2 Small/medium eggplants

1 container frozen chopped spinach

one 14 oz jar your favorite pasta sauce ( I prefer Trader Joes basil garlic)

2 standard sized packages of dry mozzarella slices (~18 slices)

500 g fresh ricotta cheese

1 egg

1 tsp dried basil

1 tsp dried oregano

1/2 tsp garlic powder

salt to taste

First, let your frozen spinach thaw. While waiting, prepare your eggplant. For baking I prefer to leave on the purple skin but this makes it more difficult to cut when you're eating later. If you are concerned, you can peel the eggplant first. Next, cut the eggplant into thin slices the long way. These will be your "noodles". Lay the slices down on paper towels and lightly salt them. These slices need to sit for at least 20 minutes to allow the salt to draw out the water.

While waiting on the drying process, you can prepare the rest of the lasagna layers. I usually use two medium bowls. I fill one with the pasta sauce and the other with ricotta cheese. In the ricotta cheese bowl, mix in all the herbs listed in the ingredients above (including salt!) plus the one egg, then put the bowl aside. Next, press the water out of the frozen chopped spinach using a strainer. After removing as much water as possible from the spinach, stir it into the pasta sauce.

Once these two bowls of wet ingredients are prepared, the eggplant should be ready. Using paper towels, press out as much water as possible so that your eggplant is dry.

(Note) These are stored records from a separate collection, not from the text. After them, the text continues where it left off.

139.4, "vibrational_free_energy_meV_per_atom": {"50 K": 139, "100 K": 136, "200 K": 125, "298 K": 108, "600 K": 28, "1000 K": -123}, "vibrational_entropy_J_per_K_mol_atoms": {"50 K": 3.0, "100 K": 7.2, "200 K": 14.1, "298 K": 19.3, "600 K": 30.9, "1000 K": 41.3}, "isochoric_heat_capacity_J_per_K_mol_atoms": {"50 K": 4.4, "100 K": 7.9, "200 K": 11.8, "298 K": 14.3, "600 K": 18.9, "1000 K": 21.6}, "isochoric_specific_heat_at_298_K_J_per_g_K": 1.0, "mean_on_site_force_constant_N_per_m": {"Na": 50, "C": 829, "O": 394, "N": 664, "H": 226, "S": 1276, "F": 267}, "rms_displacement_along_one_axis_at_298_K_Å": null, "rms_displacement_along_one_axis_at_0_K_Å": null, "rms_displacement_by_axis_at_298_K_Å": null}, "ground_state": {"method": "r²SCAN+rVV10", "program": "dft", "energy_above_hull_meV_per_atom": 282, "magnetic_order": "none"}, "notes_on_the_results": {"notes": ["No mode is imaginary at the wavevectors that were calculated. Between them the interpolation dips to 8i cm⁻¹ in a few modes, which is probably its own error. Calculated directly at q = (0, 0, 1/6), where it gave 8i, the lowest mode is 23 cm⁻¹.", "The mode of 4 cm⁻¹ at q = (1/2, 0, 0) is within the calculation's noise of zero, and so might be imaginary.", "The optical frequencies at Γ are without the shift of the longitudinal modes, which takes none above the highest.", "The zone's boundary is listed only where a wave doubles the cell. The softest mode there has 24% of its kinetic energy on F, 24% on O, 17% on C, 16% on S and 11% on Na, and moves the atoms mostly along b. H moves furthest.", "The displacements are unsettled and may be far off, and the sums at 50 to 200 K are less sure than the rest, since they rest on the longest waves, which the interpolation makes too soft.", "The dispersion's lines are in the reciprocal axes of the conventional cell, and run from Γ up to the wave that doubles the primitive cell. A point with * is interpolated, which is least sure for the lowest branches, and can make a real mode imaginary. At ζ = 0 the longitudinal modes have their shift for that direction. On a superlattice under 10 Å across, a low mode with * can be off by half or more, as one was in our test of HfVGe. Here the interpolation may well make the lowest modes too soft. Only the lowest and the highest modes are listed, and … stands for the rest.", "The remaining notes are on the crystal's structure and ground state.", "Its volume ends 5% smaller than in the measured structure from which it began. The calculation leaves out thermal and zero-point expansion."]}, "run_times": {"this_property": ["r²SCAN+rVV10 single point, 259 runs: from 16 s (60 atoms, 32 k-points) to 5.5 min (360 atoms, 4 k-points) on 16 vCPUs, summing to 5.5 h.", "r²SCAN DFPT permittivity and Born charges with their ground state (60 atoms, 18 k-points, further k-points of its own for the field's response): 23 s on 16 vCPUs (AMD EPYC).", "phonopy, phonon spectrum and thermal properties 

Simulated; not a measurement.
{"material": "amorphous In₆₈Mg₁₈Al₁₄ oxide", "family": "amorphous oxide semiconductors", "design": {"base": "In", "second": "Al", "second_percent": 14, "third": "Mg", "third_percent": 18, "fourth": null, "fourth_percent": 0}, "nominal_atomic_percent": {"Al": 5.81, "In": 28.22, "Mg": 7.47, "O": 58.51}, "method": "One cell of this glass, which learned potentials quenched from the melt and DFT then relaxed. One cell's values scatter about the glass's. Springs kept the hot anions from pairing. So fast a quench leaves more disorder than a real glass has, and the composition may really crystallise or unmix. VASP then calculated the cells in r²SCAN+rVV10 at one k-point, without spin. A cell counts as relaxed if no force is over 0.15 eV/Å. A learned potential proposes how the ions follow a strain or a field, and directions in which it slides are pinned. That can leave one cell's modulus a fifth too high. The moduli are Voigt's averages, an upper bound. Neighbours are counted within 1.32 times the cation's usual distance to its three nearest anions, and their means are over the cations. The mean bond length averages each kind of bond's median. The formation energy is from the elements' crystals and molecules, whose runs had their own cutoff and k-meshes, with no correction. The electrons' responses are plain r²SCAN's. The spectrum is of independent electrons on a finer mesh, with the empty bands raised by HSE06's shift. Tauc's line is fitted where α is 30,000 to 200,000 per cm, and no gap is given where it ends well below the cells' lowest transitions. The index is at 633 nm, from ε∞ in a finite field, with that spectrum's dispersion.", "check_against_measurements": {"summary": "Against measurements on dense films and bulk glasses of oxides and oxynitrides, this method's mean error, and its root-mean-square error in a change, were: density 1% low and 5% (45 cases); Young's modulus 18% low and 21% (29 cases); index 1% high and 3% (34 cases); dielectric constant κ 3% low and 37% (76 cases); Tauc gap 13% low and 23% (31 cases, and 1 with no value). Over amorphous materials of all sorts, they were 1% high and 2% for 50 bond lengths, and 1% high and 13% for 53 coordination numbers. No formation energy or thermal conductivity was compared.", "properties": {"density": {"bar": "met", "least_change_taken_as_resolved": "12%"}, "Young's modulus": {"bar": "missed, with an error in a change of 21% (23% among films), against a bar of 11% and 64% for predicting no change", "least_change_taken_as_resolved": "26%"}, "refractive index": {"bar": "missed, with an error in a change of 4.1% among films, against a bar of 3.5% and 19% for predicting no change", "least_change_taken_as_resolved": "7%"}, "dielectric constant κ": {"bar": "missed, with an error in a change of 37% (45% among films), against a bar of 15% and 90% for predicting no change", "least_change_taken_as_resolved": "57%"}, "mean bond length": {"bar": "missed, with an error in a change of 2.7% among films, against a bar of 2% and 22% for predicting no change", "least_change_taken_as_resolved": "4%"}, "mean coordination number": {"bar": "missed, with an error in a change of 13% (15% among films), against a bar of 10% and 69% for predicting no change", "least_change_taken_as_resolved": "17%"}}}, "atoms_in_the_cell": {"Al": 6, "In": 28, "Mg": 7, "O": 58}, "density_g_per_cm3": 5.819, "youngs_modulus_gpa": 97.612, "mean_coordination": 5.146, "mean_bond_length_angstrom": 2.079, "formation_energy_ev_per_atom": -2.144, "bulk_modulus_gpa": 72.849, "shear_modulus_gpa": 38.229, "failures": [], "structure_from_the_learned_potential": {"cubic_cell_side_angstrom": 10.882, "positions_angstrom": {"Al": [[6.073, 8.042, 9.619], [2.249, 7.842, 7.909], [1.818, 3.905, 5.906], [2.948, 0.836, 0.224], [10.486, 6.485, 6.321], [3.174, 8.59, 10.711]], "In": [[7.502, 4.034, 2.012], [7.874, 3.762, 5.761], [5.226, 6.893, 1.827], [1.233, 1.739, 3.166], [2.113, 5.726, 1.466], [2.11, 6.985, 4.602], [10.526, 8.841, 3.418], [4.088, 3.25, 1.671], [1.271, 5.215, 8.561], [4.017, 10.252, 2.644], [3.609, 2.557, 8.522], [6.046, 5.074, 9.764], [0.787, 0.728, 8.478], [10.458, 4.381, 3.49], [6.921, 0.928, 7.508], [4.735, 8.868, 5.335], [4.098, 10.377, 8.19], [7.512, 8.676, 7.12], [9.441, 7.082, 1.192], [4.749, 5.7, 6.968], [8.73, 10.472, 10.068], [6.244, 1.682, 10.811], [7.766, 6.586, 4.516], [6.752, 1.529, 3.773], [9.259, 3.168, 8.67], [4.241, 1.964, 5.184], [0.846, 3.012, 0.415], [9.689, 0.549, 5.595]], "Mg": [[0.472, 10.152, 0.702], [4.936, 4.903, 4.184], [0.012, 8.229, 9.357], [8.785, 6.176, 8.63], [1.925, 10.361, 5.321], [7.144, 9.42, 3.468], [9.16, 1.116, 2.276]], "O": [[0.567, 7.271, 7.749], [3.402, 7.16, 0.741], [3.08, 6.313, 8.093], [0.232, 7.905, 5.159], [7.961, 4.569, 9.36], [4.592, 8.956, 9.731], [3.985, 5.298, 2.46], [5.728, 9.922, 6.979], [6.278, 6.821, 0.008], [6.318, 2.108, 5.878], [9.402, 10.516, 1.103], [1.859, 3.403, 7.64], [9.406, 5.385, 5.079], [5.204, 2.954, 3.465], [3.553, 3.978, 5.486], [0.198, 10.797, 3.934], [7.32, 9.219, 9.281], [1.934, 8.435, 9.533], [7.927, 1.446, 9.438], [8.523, 10.505, 7.072], [2.964, 9.064, 6.855], [6.425, 5.204, 5.67], [8.887, 2.298, 6.789], [2.94, 8.981, 4.116], [0.617, 0.307, 6.546], [4.981, 4.119, 8.322], [0.938, 6.039, 3.104], [6.181, 6.933, 8.211], [8.618, 7.995, 3.016], [10.186, 4.967, 7.856], [0.743, 3.064, 4.771], [4.507, 1.074, 1.167], [5.317, 1.192, 8.989], [1.369, 1.018, 1.063], [1.198, 5.553, 5.926], [3.069, 2.683, 10.594], [8.854, 7.147, 6.885], [10.705, 10.132, 9.602], [6.572, 5.686, 3.0], [8.356, 0.165, 3.919], [4.168, 6.74, 5.18], [5.883, 3.753, 0.535], [2.064, 3.518, 2.116], [3.496, 1.131, 6.906], [6.793, 8.314, 5.111], [2.847, 9.949, 0.878], [5.461, 10.756, 4.145], [7.413, 1.841, 1.656], [8.244, 3.141, 3.823], [5.583, 8.815, 2.381], [10.813, 2.245, 9.593], [2.893, 0.824, 3.987], [9.246, 5.15, 1.847], [1.07, 5.036, 10.649], [10.417, 2.635, 2.172], [2.627, 0.443, 9.383], [0.26, 8.327, 1.496], [9.377, 7.33, 10.075]]}}, "structure_relaxed_by_dft": {"cubic_cell_side_angstrom": 10.849, "positions_angstrom": {"Al": [[6.074, 8.037, 9.613], [2.24, 7.812, 7.872], [1.803, 3.87, 5.896], [2.932, 0.843, 0.23], [10.455, 6.464, 6.289], [3.163, 8.564, 10.669]], "In": [[7.476, 4.017, 2.008], [7.869, 3.759, 5.767], [5.208, 6.88, 1.837], [1.225, 1.721, 3.163], [2.071, 5.754, 1.459], [2.116, 6.937, 4.581], [10.512, 8.782, 3.371], [4.055, 3.263, 1.683], [1.248, 5.193, 8.535], [4.005, 10.238, 2.631], [3.605, 2.561, 8.508], [6.02, 5.079, 9.76], [0.807, 0.759, 8.432], [10.414, 4.356, 3.476], [6.914, 0.92, 7.5], [4.722, 8.847, 5.311], [4.085, 10.351, 8.161], [7.481, 8.654, 7.092], [9.384, 7.057, 1.149], [4.742, 5.683, 6.956], [8.724, 10.438, 10.06], [6.222, 1.673, 10.792], [7.745, 6.568, 4.503], [6.745, 1.53, 3.775], [9.225, 3.163, 8.667], [4.231, 1.945, 5.175], [0.823, 3.017, 0.431], [9.67, 0.551, 5.571]], "Mg": [[0.514, 10.095, 0.699], [4.925, 4.892, 4.184], [0.003, 8.229, 9.303], [8.738, 6.161, 8.583], [1.887, 10.281, 5.272], [7.139, 9.394, 3.44], [9.141, 1.076, 2.258]], "O": [[0.557, 7.251, 7.712], [3.413, 7.11, 0.689], [3.065, 6.283, 8.071], [0.248, 7.889, 5.137], [7.931, 4.565, 9.358], [4.583, 8.938, 9.707], [3.938, 5.315, 2.489], [5.71, 9.893, 6.953], [6.296, 6.821, 0.038], [6.306, 2.104, 5.875], [9.402, 10.417, 1.132], [1.835, 3.373, 7.63], [9.388, 5.373, 5.057], [5.19, 2.954, 3.455], [3.539, 3.959, 5.482], [0.212, 10.739, 3.908], [7.29, 9.234, 9.251], [1.927, 8.425, 9.486], [7.923, 1.449, 9.436], [8.509, 10.465, 7.036], [2.952, 9.033, 6.817], [6.409, 5.189, 5.668], [8.881, 2.283, 6.78], [2.934, 8.931, 4.071], [0.622, 0.28, 6.517], [4.974, 4.112, 8.312], [0.901, 6.026, 3.104], [6.17, 6.92, 8.204], [8.596, 7.961, 2.985], [10.132, 4.951, 7.812], [0.716, 3.028, 4.774], [4.484, 1.072, 1.175], [5.31, 1.194, 8.973], [1.36, 1.021, 1.068], [1.196, 5.524, 5.906], [3.052, 2.693, 10.578], [8.817, 7.125, 6.838], [10.694, 10.13, 9.571], [6.547, 5.666, 2.993], [8.345, 0.159, 3.91], [4.167, 6.719, 5.172], [5.852, 3.745, 0.546], [2.03, 3.528, 2.134], [3.481, 1.137, 6.902], [6.772, 8.296, 5.078], [2.816, 9.912, 0.876], [5.448, 10.726, 4.141], [7.395, 1.814, 1.658], [8.224, 3.146, 3.823], [5.578, 8.818, 2.332], [10.786, 2.248, 9.573], [2.888, 0.809, 3.978], [9.221, 5.12, 1.804], [1.032, 5.038, 10.618], [10.363, 2.612, 2.169], [2.628, 0.452, 9.363], [0.294, 8.243, 1.448], [9.322, 7.344, 10.006]]}}, "run_times": ["melt and quench on the learned potential PET-MAD-S 1.6 (with VASP's single points, to correct its pressure), 6 runs (99 to 101 atoms): 1,994 to 6,646 s each on 16 vCPUs (AMD EPYC, Intel Xeon).", "r²SCAN+rVV10 relaxation in VASP, 6 runs (99 to 101 atoms): 646 to 3,890 s each on 16 vCPUs (AMD EPYC, Intel Xeon).", "r²SCAN response to a field in VASP, 4 runs (99 to 101 atoms): 942 to 2,333 s each on 16 vCPUs (AMD EPYC, Intel Xeon).", "r²SCAN+rVV10 force constants in VASP, 4 runs (99 to 101 atoms): 694 to 1,559 s each on 16 vCPUs (AMD EPYC, Intel Xeon).", "r²SCAN+rVV10 elastic constants in VASP, 6 runs (99 to 101 atoms): 980 to 1,967 s each on 16 vCPUs (AMD EPYC, Intel Xeon).", "HSE06 levels in VASP, 4 runs (99 to 101 atoms): 222 to 544 s each on 16 vCPUs (AMD EPYC, Intel Xeon).", "r²SCAN optical spectrum in VASP, 4 runs (99 to 101 atoms): 1,115 to 1,982 s each on 16 vCPUs (AMD EPYC, Intel Xeon)."]}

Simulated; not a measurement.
{"formula": "Zr2Pt2In", "space_group": "P4/mbm", "property": "electric field gradients and quadrupole couplings", "method": {"name": "r²SCAN", "program": "our DFT code", "known_error": "In our tests on 74 crystals, 83 quadrupole couplings of various elements lay typically 10% from the measured ones, and within 25% four times in five, though small ones can be far off."}, "notes": ["The gradients are for atoms at rest. Vzz is the tensor's principal value of largest size. A coupling is the size of eQVzz/h, for the isotope's tabulated quadrupole moment Q (Stone, IAEA, INDC(NDS)-0833, 2021). The gradients are calculated with harder PAW data than usual, which can change the gradients at elements other than Pt by about a tenth.", "Spin–orbit coupling is left out, which can move the gradients at and beside Pt and In. In our tests it moved some heavy elements' by next to nothing, and Bi's in Bi₂Se₃ by over half.", "The gradient at Pt is what is left of large parts that cancel. In our repeats of gradients over 0.3 × 10²¹ V/m² that passed our other checks, our DFT code's and VASP's sizes differed by over a quarter at 3 of 36 sites of Pd and 12 of 55 of Pt."], "caution": "Some of these results are doubtful; see the notes after them.", "values": {"sites": {"Zr": {"Vzz_1e21_V_per_m2": 8.62, "asymmetry": 0.44, "isotope": "91Zr", "quadrupole_coupling_size_MHz": 36.7, "highest_NQR_line_MHz": 10.6}, "In": {"Vzz_1e21_V_per_m2": 8.06, "asymmetry": 0.0, "isotope": "115In", "quadrupole_coupling_size_MHz": 150, "highest_NQR_line_MHz": 25.1}}}, "structure": {"cell": {"a": 7.573, "c": 3.401}, "sites": [["Zr", "4g", 0.1686, 0.6686, 0], ["Pt", "4h", 0.3699, 0.8699, 0.5], ["In", "2b", 0, 0, 0.5]], "relaxed_in": "r²SCAN", "starting_structure": "a calculated one from the Alexandria database"}, "ground_state": {"method": "r²SCAN", "program": "our DFT code", "energy_above_hull_meV_per_atom": 14, "magnetic_order": "none"}, "notes_on_the_results": {"notes": ["By Löwdin's projections, Pt's d orbitals hold 8.93 electrons, and dxy + dx²−y² − (dxz + dyz)/2 − dz² is −0.01, with z along the axis of Vzz. These counts move charge from anions to cations, so they compare only between sites with like neighbours, and to about 0.03 electron. A positive imbalance makes Vzz more positive, but uneven p orbitals, which aren't counted, often outweigh it.", "At Zr and In, a coarser mesh of k-points may change the gradient by up to a quarter, or by 0.04 × 10²¹ V/m² where it is small.", "The remaining notes are on the crystal's structure and ground state.", "The crystal lies 14 meV per atom above another structure of this formula, one from our own calculations in space group P4_2/mnm."]}, "run_times": {"this_property": ["Our DFT code, r²SCAN single point with electric field gradients, 2 runs (10 atoms, 800 eV cutoff): 19 s (980 k-points) and 39 s (2,106 k-points) on 16 vCPUs (AMD EPYC).", "Our DFT code, r²SCAN single point (10 atoms, 450 k-points): 35 s on 4 vCPUs (Intel Xeon).", "Together these used 18 vCPU-minutes."]}}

Preheat your oven to 350 degrees fahrenheit. The following steps fare just assembly. Try to make the layers even and covering the whole dish. Put your pasta sauce on the bottom of your baking dish. Next place your eggplant "noodles" then cover the noodles with your ricotta cheese mix. After, layer the dry mozzarella slices to cover the ricotta cheese. Repeat this pattern until your dish is quite full, usually complete this pattern three times. The dry mozzarella cheese should be the final layer so it can get nice and browned on top. Bake your lasagna for 1 hr - 1 hr + 15 minutes. You can tell when it is done when the eggplant is easy to cut through. Let it cool then enjoy!